[EM] Trying to prove things with geometry

[Kristofer Munsterhjelm]

Lately I've been trying to follow the win region idea (from my rank 
observations) and find more general results about summability. Here is 
one that I think is correct, but do correct me if something is wrong.

Every voting method that passes Tideman's resolvability, consistency, 
and scale invariance is first- or second-order summable, no matter what 
kind of ballots it uses, in the sense that we can determine who won 
based on the summary.

And here's the proof:

Let an election vector v be the count of how many voters cast ballots of 
each type. For instance, for a strict ranked election with three 
candidates, v has six elements: the number of voters voting A>B>C, A>CB, 
etc, ...,  C>B>A. I'll refer to elections by their vectors, e.g. "an 
election v" is an election with vector v.

Let a candidate A's win region be the set of election vectors v where A 
wins or ties. It follows from resolvability and scale invariance that if 
the vector is on the boundary of the win region, then A ties for first, 
and if it's in the interior, then A is the sole winner.[1]

Let M be some method that passes all the three criteria.
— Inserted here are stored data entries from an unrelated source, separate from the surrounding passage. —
| Crystal | Symmetry | System | measured | Method | Remark | Result |
|---|---|---|---|---|---|---|
| Sn2LaKO6 | I-42m, No. 121 | - | - | MACE-MPA-0 (machine-learned potential) | - | lowest zone-centre optic mode frequency (negative when imaginary) -111.3 cm^-1 |
| wurtzite-stannite CdCu2GeS4 | Pmn2_1, No. 31 | - | a = 7.705 Å (powder X-ray diffraction, on the paper's own axes), density = 4.6 g/cm³ (orthorhombic, calculated from X-ray cell) | HSE | - | lattice parameter a 7.736 Å; b-axis lattice constant 6.579 Å; lattice parameter c 6.316 Å; calculated density 4.549 g/cc; mean nearest-neighbour distance 2.290 Å; shortest S–neighbor distance in the first coordination shell 2.228 Å |
| Nb3Hf2N4 | P-3m1, No. 164 | - | - | r²SCAN | - | E_f -1.48 eV per atom |
| C4F4S3 | P-1, No. 2 | - | - | r2SCAN+D3(BJ) | - | bulk elastic modulus 9 GPa |
| Al5N2Sb3 | Cm, No. 8 | - | - | GGA-PBEsol | - | volume 19.4 A^3/atom |
| AuSr2AsO6 | C2/m, No. 12 | +1.5% biaxial strain in (010), no Poisson relaxation | - | HSE | - | mean nearest-neighbour distance 2.000 Å; shortest As–neighbor distance in the first coordination shell 1.775 Å; largest As–ligand distance in the first coordination shell 1.915 Å |
| TiSn2O4 | P4_2/mbc, No. 135 | uniaxially strained by +1.5% along [110] | unstrained TiSn2O4 (P42/mbc): band gap = 1.5 eV (powder, surface photovoltage spectroscopy) | DD-RSH-CAM | - | calculated band gap 2.34 eV |
| Mg2Hg3ZnS6 | P3m1 | - | - | PET-OMat-S (machine-learned potential) | - | elastic stiffness constant C44 16.88 GPa; Poisson's ratio (Hill) 0.344; longitudinal wave velocity of the polycrystalline aggregate 3.902 km/s; S-wave velocity of the polycrystalline material 1.901 km/s; Debye temperature ΘD from the average sound velocity 218.9 K |
| GaO | P4_12_12, No. 92 | - | - | HSE | - | calculated band gap 4.88 eV |
| X2-Y2SiO5 | C2/c | +0.5% biaxial strain in the (010) plane | Y2SiO5 (C2/c): a = 14.406, b = 6.728, c = 10.421 Å (diffraction, on the paper's own axes); unstrained Y2SiO5 (C2/c): density = 4.44 g/cm³ (single crystal, X-ray density, X-ray diffraction) | r²SCAN | - | lattice parameter a 14.51 Å; b-axis lattice constant 6.725 Å; lattice parameter c 10.48 Å; calculated density 4.389 g/cc; mean nearest-neighbour distance 1.849 Å; shortest Si–neighbor distance in the first coordination shell 1.619 Å |
| ordered Si0.5Sn0.5 | P3m1, No. 156 | - | - | HSE | - | Debye temperature ΘD from the average sound velocity 338.5 K |
| Mo2Ti3HfGe4 | Amm2, No. 38 | - | - | PET-OMat-S (machine-learned potential) | - | lowest zone-centre optic mode frequency (negative when imaginary) 91.96 cm^-1 |
| MnAl12 | Im-3 | +1.5% uniaxial strain along [111] | - | MACE-MPA-0 (machine-learned potential) | - | strain energy 1.291 meV atom⁻¹; applied uniaxial stress (σ > 0 for tension) 1.747 GPa |
| Pd7Pt3Fe2 | C2/m, No. 12 | +3.6% [010]/[100] shear strain | - | GGA-PBEsol | - | DOS near EF (about ±0.4 eV) 1.040 states/eV per atom; spin polarization near the Fermi level -22.50 %; maximum spin magnetic moment on a single atom 3.305 μ_B; strain energy 5.452 meV atom⁻¹; shear stress 3.387 GPa |
| NiCaCl6 | R-3, No. 148 | - | - | LDA | doubtful | mh* (harmonic average over directions) 5.206 mₑ |
| MnCoY2CSi2 | Cm, No. 8 | - | - | AM05 | - | DOS near EF (about ±0.2 eV) 0.469 states/eV per atom |
| GeSi3C3 | R3m | at 2.5 GPa | - | MS-B86bl | - | DOS near EF (about ±0.4 eV) 0.172 states/eV per atom |
| RbKH2I4 | I422 | +1.5% uniaxial strain along [100] | - | HSE | - | calculated minimum direct band gap 4.672 eV; strain energy 0.256 meV atom⁻¹; applied uniaxial stress (σ > 0 for tension) 0.156 GPa |
| Pd2Pt3Co2 | C2/m, No. 12 | FM state | - | r²SCAN | - | DOS near EF (about ±0.4 eV) 0.898 states/eV per atom; spin polarization near the Fermi level -46.65 %; maximum spin magnetic moment on a single atom 2.245 μ_B |
| h-RuZrP | P-62m, No. 189 | - | - | r²SCAN | doubtful: the average over energy may be far from the value at the Fermi level itself, and can even change the other way | DOS near EF (about ±0.2 eV) 0.611 states/eV per atom |
| In2B2As3Sb | Fmm2, No. 42 | - | - | r²SCAN | - | DOS near EF (about ±0.2 eV) 0.040 states/eV per atom |
| Al4As3Sb | R3m | -1% uniaxial strain along [0001] | - | GFN1-xTB (tight binding) | - | volume 22.5 A^3/atom |
| chalcopyrite GaCuS2 | - | -2.4% isotropic strain within the (110) plane | unstrained GaCuS2 (I-42d): volume = 18.72 Å³/atom (diffraction) | r²SCAN | - | volume 18.0 A^3/atom |
| Hg4CdZnS2Se4 | Cm, No. 8 | +4.5% biaxial strain in (100), no Poisson relaxation | - | HSE | - | calculated band gap 0.41 eV |
| TiMgO3 | Cmcm, No. 63 | - | TiMgO3 (R-3): formation enthalpy = -1570 kJ/mol (298 K, Kubaschewski's thermochemical tables) | WC | doubtful: it includes the strain energy of another functional's geometry | E_f -3.04 eV per atom |
| C12H16Cl4N2O6Pt | P-1, No. 2 | under an applied pressure of 4 GPa | - | rVV10 | - | lowest zone-centre optic mode frequency (negative when imaginary) 56.21 cm^-1 |
| C13P2 | R-3m, No. 166 | - | - | r²SCAN | - | calculated density 3.383 g/cc; mean nearest-neighbour distance 1.561 Å; lattice parameter a 5.258 Å; lattice parameter c 13.41 Å; first-shell ⟨d⟩ at the C site 1.930 Å |
| MoTi5 | P-3m1, No. 164 | - | - | r2SCAN+SOC | - | volume 16.6 A^3/atom |
| Sn3CdMg2O6 | Cm, No. 8 | - | - | MGGAC | - | mh* (harmonic average over directions) 0.876 mₑ |
| AlInO3 | R3c, No. 161 | -1% isotropic strain within the (0001) plane | - | HSE | - | average electron effective mass 0.32 mₑ |
| ordered Ta0.1Nb0.9 | P4/mmm, No. 123 | +1% isotropic strain within the (001) plane | - | MACE-MPA-0 (machine-learned potential) | - | strain energy 2.457 meV atom⁻¹; average in-plane stress (tensile positive) 2.112 GPa |
| PtBaTeS6 | P312, No. 149 | - | - | rMGGAC | - | mh* (harmonic average over directions) 1.670 mₑ |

Suppose for some elections v_1 and v_2, M elects A (either first or tied 
for first). Then by scale invariance, for any x > 0, M elects A for all 
elections x * v_1 and x * v_2. Thus M elects A for every election lambda 
* v_1 + (1 - lambda) * v_2, 0 <= lambda <= 1.

Thus every win region for method M is convex.

Since A only ties on the boundary of A's win region, and two candidates 
can't both be the unique winner of an election, the candidates' win 
regions have disjoint relative interiors.

By the hyperplane separation theorem, there exists a separating 
hyperplane between two convex sets with disjoint relative interiors. So 
there exists a normal vector n_{A, B} and a constant b_{A, B} so that if 
one or both of A and B are winners, then:
	if v dot n_{A,B} < b_{A,B}, A is a winner and B is not;
	if v dot n_{A,B} = b_{A,B}, A and B are tied for first,
and	if v dot n_{A,B} > b_{A, B}, B is a winner and A is not.[2]

If the ballot format is so that an empty election (zero ballots of any 
type) is an n-way tie, then b_{A,B] = 0 for all pairs A,B.

Let the summary values be v dot n_{A, B} for all pairs of candidates. 
Since the dot product is linear, the precincts' values can be summed to 
get the summaries for the whole election; and there are n^2 pairs of 
candidates, hence the method is at most second order summable.

There's a final snag. If neither A nor B is a winner, then v dot n_{A,B} 
could conceivably be arbitrary. So we want to be sure we don't mistake 
such arbitrary data and call the wrong winner. But this can be handled 
by just taking the Smith set, because if A is in the winner set, then A 
beats everybody who isn't in it (and ties everybody else who is in it). 
By doing so, we can determine the winner set.

Which was what was wanted.

Does that seem right?

-km

[1] Consider some election v where A ties. In the election vx where x is 
some large positive number, A still ties, by scale invariance. Then, by 
resolvability, there exists a single vote that, when added, makes A 
uniquely win. Adding this vote and then dividing the resulting vector by 
x shows that we can add some very small value to v and break the tie. 
Since this value can be arbitrarily small, for every point where A ties, 
there exists an arbitrarily close point where the win is unique. Hence 
the tie point is on the boundary.

[2] I'm not *entirely* sure that's what the h.s.t. says because it 
usually just says: if the relative interiors are disjoint then there 
exists a b s.th. every point in A's win region is <= b and every point 
in B's is >= b. But I think I can justify this. Suppose that we shrink 
the win regions so that wins produced by adding a ballot of weight k 
from a tie don't count. Then the resulting win regions are properly 
disjoint and strict separation exists. We can make k arbitrarily small, 
so any unique win for A will be properly separated from any unique win 
for B. Hence they only overlap where there's a tie.